POETSII / Orchestrator

The Orchestrator is the configuration and run-time management system for POETS platforms.
1 stars 1 forks source link

RTCL utilises 1 CPU permanently at 100% #238

Closed m8pple closed 3 years ago

m8pple commented 3 years ago

This is related to #236 , but the root cause is a bit different.

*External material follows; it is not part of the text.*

cubic Li2S(110) covered by rhombohedral LaAlO3(01-12), coincidence cell 2
functional: ML-r²SCAN+rVV10 with HSE06 band edges
valence-band offset (LaAlO3 minus Li2S): -0.79 eV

Once CommonBase is able to avoid calling OnIdle all the time, we get left with a thread still spinning at 100%:

image

It is just locked in rtcl_func, and looks like it is spinning on a single tiny loop:

image

My reading of x86 is not what it used to be, plus perf profiling is not that accurate, but that test then jal sequence looks like an infinite loop to me. Possibly related to #237

Even if it is not an infinite loop, it is still wasting a huge amount of time and battery. I don't see why it can't sleep for 1ms or something (ideally longer, as that still probably keeps CPUs in a high power state).

m8pple commented 3 years ago

Changing it from:

void * rtcl_func(void * args)
// Thread function spin on the MPI RTC, bleating every so often.
// DO NOT post messages from this thread, because you cannot rely on anything
// being alive at the end to get them, and MPI will block.
{
RTCL::comms_t * pC = static_cast<RTCL::comms_t *>(args);
double t_ = MPI_Wtime();
double t;
for(;;) {
  if (pC->l_kill) break;
  if (pC->l_stop) continue;
  }

to:

void * rtcl_func(void * args)
// Thread function spin on the MPI RTC, bleating every so often.
// DO NOT post messages from this thread, because you cannot rely on anything
// being alive at the end to get them, and MPI will block.
{
RTCL::comms_t * pC = static_cast<RTCL::comms_t *>(args);
double t_ = MPI_Wtime();
double t;
for(;;) {
  if (pC->l_kill) break;
  if (pC->l_stop) {
    OSFixes::sleep(10);
    continue;
  }

reduced CPU massively, and had no discernible effect. Though I'm not really sure where RTCL is used from, or what exactly it delays. I'm assuming that the accuracy with which it prints "TICK" to stdout is not critical, given there will be lots of jitter on the file flushing anyway.

heliosfa commented 3 years ago

RTCL is designed to generate high-precision and high-accuracy events. The use-case of RTCL is to provide these events to another MPI process, e.g. the Mothership(s), on varying schedules. A uniform unloaded spinner was used to avoid needing to faff with variable length sleeps.

Nothing currently uses RTCL in actual deployment (implementation is pending, but will be part of the Supervisor API).

The way forward is that we will not run RTCL for the time being, and will bring it back when functionality using has been implemented.